Archive for March, 2012|Monthly archive page
Just came from an interesting workshop — Afro-Cuban Dancing, demystified. Oops, that’s my editorial comment. The instructor, Julio, wasn’t demystifying anything as much as he was taking the class (of 4 women & 1 guy, me) thru a typical introductory lesson that he’d use in secondary grades.
What he helped demystify for me was the difference between dancing fwd (or back) on the “1-beat” versus on the “2-beat” in Salsa, Rumba, Bolero and other such Latin Am’ musics.
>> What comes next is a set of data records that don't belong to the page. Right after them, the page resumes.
O 10.357 7.425 6.224
Mg 2.95 8.892 6.202
Mg 5.915 8.893 6.201
Mg 8.879 8.892 6.202
Mg 11.847 8.893 6.204
O 1.472 10.36 6.224
O 4.437 10.369 6.231
O 7.392 10.369 6.231
O 10.357 10.36 6.224
Mg 2.977 11.824 6.212
Mg 8.853 11.824 6.212
Mg 11.847 11.786 6.234
Mg 5.914 11.857 6.204
Mg 3.003 2.96 6.253
Mg 8.826 2.96 6.253
Rh 1.202 1.73 8.378
Rh 10.627 1.73 8.378
Rh 1.202 4.189 8.378
Rh 10.627 4.189 8.378
Rh 1.144 2.96 10.463
Rh 10.686 2.96 10.463

A slab (Mg48O48Rh6, net moment 4 μB), relaxed in PBEsol with the first 32 atoms held:
102
Lattice="11.8655 0 0 0 11.8655 0 0 0 22.7" pbc="T T F"
O 1.465 1.476 2
O 4.431 1.476 2
O 7.398 1.476 2
O 10.364 1.476 2
Mg 2.948 2.96 2.04
Mg 5.915 2.96 2.04
Mg 8.881 2.96 2.04
Mg 11.847 2.96 2.04
O 1.465 4.443 2
O 4.431 4.443 2
O 7.398 4.443 2
O 10.364 4.443 2
Mg 2.948 5.926 2.04
Mg 5.915 5.926 2.04
Mg 8.881 5.926 2.04
Mg 11.847 5.926 2.04
O 1.465 7.409 2
O 4.431 7.409 2
O 7.398 7.409 2
O 10.364 7.409 2
Mg 2.948 8.892 2.04
Mg 5.915 8.892 2.04
Mg 8.881 8.892 2.04
Mg 11.847 8.892 2.04
O 1.465 10.376 2
O 4.431 10.376 2
O 7.398 10.376 2
O 10.364 10.376 2
Mg 2.948 11.859 2.04
Mg 5.915 11.859 2.04
Mg 8.881 11.859 2.04
Mg 11.847 11.859 2.04
Mg 1.465 1.471 4.135
Mg 4.432 1.473 4.137
Mg 7.398 1.474 4.135
Mg 10.364 1.473 4.137
O 2.963 2.959 4.132
O 5.914 2.966 4.145
O 8.881 2.965 4.144
O 11.833 2.959 4.131
Mg 1.465 4.417 4.096
Mg 4.437 4.432 4.127
Mg 10.358 4.432 4.125
O 2.968 5.926 4.14
O 11.829 5.926 4.137
Mg 1.465 7.434 4.097
Mg 4.437 7.42 4.126
Mg 10.358 7.42 4.125
O 2.963 8.893 4.132
O 5.914 8.886 4.145
O 8.881 8.887 4.144
O 11.834 8.893 4.131
Mg 1.465 10.382 4.135
Mg 4.432 10.379 4.137
Mg 7.398 10.379 4.135
Mg 10.364 10.379 4.137
O 2.95 11.859 4.125
O 5.918 11.859 4.128
O 8.877 11.859 4.128
O 11.845 11.859 4.124
Mg 7.398 4.441 4.158
O 5.902 5.926 4.169
O 8.892 5.926 4.167
Mg 7.398 7.411 4.158
O 1.464 4.394 6.12
O 1.464 7.458 6.121
O 1.465 1.451 6.245
Mg 0.039 5.926 6.203
Mg 2.89 5.925 6.206
O 1.466 10.401 6.246
Mg 2.951 11.859 6.233
Mg 5.912 11.859 6.233
Mg 8.885 11.859 6.233
Mg 11.844 11.859 6.233
O 4.438 1.464 6.254
O 7.397 1.463 6.268
O 10.358 1.463 6.253
Mg 2.933 2.898 6.278
Mg 5.936 2.919 6.264
Mg 8.86 2.917 6.266
Mg 11.863 2.896 6.28
O 4.476 4.403 6.332
O 7.399 4.431 6.277
O 10.318 4.403 6.319
Mg 5.955 5.926 6.303
Mg 8.838 5.926 6.301
O 4.476 7.449 6.332
O 7.399 7.421 6.277
O 10.317 7.449 6.318
Mg 5.936 8.933 6.263
Mg 8.86 8.935 6.266
Mg 2.933 8.954 6.278
Mg 11.862 8.956 6.28
O 4.438 10.388 6.254
O 7.397 10.389 6.268
O 10.358 10.389 6.253
Rh 10.944 4.697 8.337
Rh 10.943 7.154 8.336
Rh 3.811 4.705 8.361
Rh 3.811 7.147 8.36
Rh 1.441 4.709 8.467
Rh 1.441 7.142 8.463

O -3.557 -9.933 2.703
O -1.255 -8.585 3.758

O in place of one Nb atom (Cu16Nb15O49, charge -1), loosely relaxed in r2SCAN:
80
Lattice="0.0827 -8.5512 -6.7457 -0.0827 -8.5512 6.7457 -9.4621 0 -6.7852" pbc="T T T"
O -8.209 -8.391 -10.679
Nb -8.889 -10.114 -9.986
Nb -9.337 -6.807 -9.961
O -6.564 -10.227 -9.868
O -5.799 -7.202 -9.297
O -8.632 -6.864 -8.269
O -8.622 -10.049 -8.185
Cu -6.815 -4.365 -8.226
Cu -1.952 -8.662 -8.082
O -5.972 -9.469 -7.064
Cu -9.459 -15.741 -6.8
Cu -4.874 -11.087 -6.814
Cu -4.596 -5.688 -6.778
O -7.891 -4.306 -6.793
O -7.707 -12.921 -6.715
Cu -9.396 -1.334 -6.742
O -2.951 -8.837 -6.606
O -5.805 -8.427 -6.267
Cu -2.69 -12.719 -5.413
O -5.706 -5.913 -5.312
O -5.78 -3.069 -5.341
O -5.569 -14.25 -5.175
O -5.624 -11.4 -5.153
Cu -7.097 -7.575 -5.242
O -0.885 -7.076 -5.187
O -0.701 -9.973 -5.066
Nb -7.29 -4.379 -5.066
Nb -7.054 -12.942 -5.008
Nb -2.098 -8.603 -4.987
O -8.161 -6.088 -4.449
O -8.198 -14.224 -4.16
O -8.261 -11.54 -4.159
O -3.394 -7.186 -4.153
O -8.472 -3.259 -4.141
O -3.447 -9.804 -4.016
O -8.254 -8.639 -3.871
O -3.61 -4.26 -3.879
O -3.408 -12.677 -3.752
Nb -9.422 -10.265 -3.52
Nb -4.679 -6.067 -3.468
Nb -4.657 -11.062 -3.422
Nb -5.097 -2.543 -3.442
Nb -4.751 -14.584 -3.199
O -6.095 -4.413 -3.157
O -5.933 -12.845 -3.017
O -1.037 -8.531 -2.933
O -6.011 -7.267 -2.802
O -1.307 -5.524 -2.779
O -1.096 -14.052 -2.742
O -1.111 -11.246 -2.646
O -6.029 -10.033 -2.561
O -1.321 -2.699 -2.61
Nb -2.41 -4.162 -2.022
Nb -2.174 -12.563 -1.922
Nb -7.095 -8.595 -1.839
O -8.614 -7.151 -1.678
O -3.938 -5.639 -1.686
O -4.124 -2.787 -1.725
O -3.677 -14.189 -1.576
O -3.809 -11.357 -1.601
O -8.634 -9.945 -1.64
Cu -6.922 -4.386 -1.531
Cu -2.012 -8.536 -1.391
O -6.376 -8.438 -0.166
O -1.967 -4.201 -0.246
O -1.673 -12.612 -0.14
Cu -4.819 -11.613 -0.092
O -3.102 -8.519 0.039
Cu -0.031 -7.259 0.037
Cu -4.779 -5.571 -0.046
Cu -0.177 -9.96 0.066
Cu -2.743 -12.796 1.298
Cu -7.405 -8.408 1.3
O -0.993 -7.257 1.582
O -1.092 -10.018 1.655
Nb -2.633 -8.586 1.803
O -3.881 -9.892 2.513
O -3.517 -7.11 2.589
Nb -0.16 -6.906 3.379
O -1.33 -8.515 3.764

Since my first UBC Dance Club lesson (way back then), I’d always danced on the “2-beat”. This makes perfect sense in the Cha Cha b/c of the very obvious split beat taking place where it did in the music. In CC, you had to dance the Chassé between the “4 & 1″ and not the “1 & 2″ (my apologies to all those who learned it the latter way from Anglo-cized dance studios) b/c that’s where the drum beat made its split.
But, in dances like Salsa, Rumba, Bolero and others of this Clavé beat genre, the drumming is not always so prominent as to require you to step to the side on “4-1″. To the untrained dancer (and to many who are ‘trained’, as my travels around to some dance schools have shown me), the “down-beat” or the “1-beat” is easiest to identify and thus easy to start on.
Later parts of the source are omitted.